Kat,
You are most definitely not alone. There are aspects of Tolkien’s writing that are unbelievably ghastly, particularly the “poetry,” and my God, why does it all take so long to get nowhere. A friend wanted LOTR and
the Hobbit as a gift; I got them for him, but I felt I wasn’t doing him any favors. After he tried to read them, he thought so, too.

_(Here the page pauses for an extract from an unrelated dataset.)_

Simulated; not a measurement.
{"formula": "Ba2MnO4", "space_group": "Pnma", "property": "altermagnetism and spin splitting", "method": {"name": "r²SCAN+U (U = 1.7 eV on Mn)", "program": "dft", "known_error": "Its classing of a given order agreed with a second analysis for all 137 antiferromagnets in our tests, so it is as sure as the calculated order and structure."}, "notes": ["In the calculated order, spins are opposed in all of the Mn–Mn pairs at 4.63 Å and in none at 5.31 Å. The real crystal's pattern can be another.", "The remaining notes are on the crystal's structure and ground state.", "In our tests on oxides, the gap in r²SCAN with a U missed measured ones by 0.5 eV on average, and was about as often too wide as too narrow.", "r²SCAN+U can choose the wrong magnetic order, or give one to a crystal that really has none."], "values": {"is_altermagnet": false, "largest_spin_moment_within_a_sphere_μB": 2.3, "best_other_order_less_best_altermagnet_meV_per_magnetic_atom": -5.2}, "structure": {"cell": {"a": 7.671, "b": 5.786, "c": 10.495}, "sites": [["Ba", "4c", -0.0003, 0.25, 0.1977], ["Ba", "4c", 0.1417, 0.25, 0.5826], ["Mn", "4c", 0.2119, 0.25, 0.9246], ["O", "4c", 0.3243, 0.25, 0.0789], ["O", "4c", 0.4831, 0.25, 0.6082], ["O", "8d", 0.2014, 0.5, 0.3582]], "relaxed_in": "r²SCAN+U (U = 1.7 eV on Mn)", "starting_structure": "a guess, made by putting other elements into another crystal's structure, and relaxing or resizing it with learned potentials"}, "ground_state": {"method": "r²SCAN+U", "program": "dft", "energy_above_hull_meV_per_atom": 89, "magnetic_order": "antiferromagnetic"}, "notes_on_the_results": {"notes": ["It isn't an altermagnet, since an inversion takes one spin's atoms to the other's, which makes the two spins' bands the same at every k-point. Of the orders that were searched, the best altermagnet lies 5.2 meV per Mn higher. That compares the best order of each sort on the structure and k-points of the search's rougher runs, and so leaves out what each gains by relaxing.", "The remaining notes are on the crystal's structure and ground state.", "Another structure of this formula, one from the Materials Project in space group I4/mmm, lies 62 meV per atom below the crystal."]}}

I disagree with Alex, by the way. I think the professor is right, after all: a story must have a pattern, and it is important that in a novel we see each event of the novel as correctly placed. A poor author let’s the rat out of the bag by putting things in that are unecessary (Tolkein to the max) and contribute nothing to the plot , by failing to have a clear idea of the order of events (see foregoing comment), and by failure to have a consistent point of view.* In Tolkein, the latter problem is evident in stylistic switches that are unjustified by changes in pace or character. And the diction? How far will T not go to find a archaic word or derivation. No Alex, it;’s not the professor’s remarks that are “pretentious waffle.” It’s Tolkein.
”We're talking about a children's fairy story.” Yeah, we are. But talk about child abuse. I think children should be protected from badly concieved and written pieces of literary doggerel like LOTR. The whole enterprise is like Johnson’s leg of mutton: “It is as bad as bad can be: it is ill-fed, ill-killed, ill-kept, and ill-drest.”
Lee
*A great example of this sort of thing is when an author in first person narrative describes things that person could not know, as when a young woman enters the room and he describes the back of her dress. I can’t recall whether Tolkein is guilty of such solecisms. I certainly wouldn’t doubt it, but I’d have to reread some, which is beyond the call of duty.
P.S. A word in the interests of full disclosure. I was trained in literary criticism by formalists at the U of Chicago, which was at one time the center of “Aristotelian” criticism. I guess I could be a tad defensive.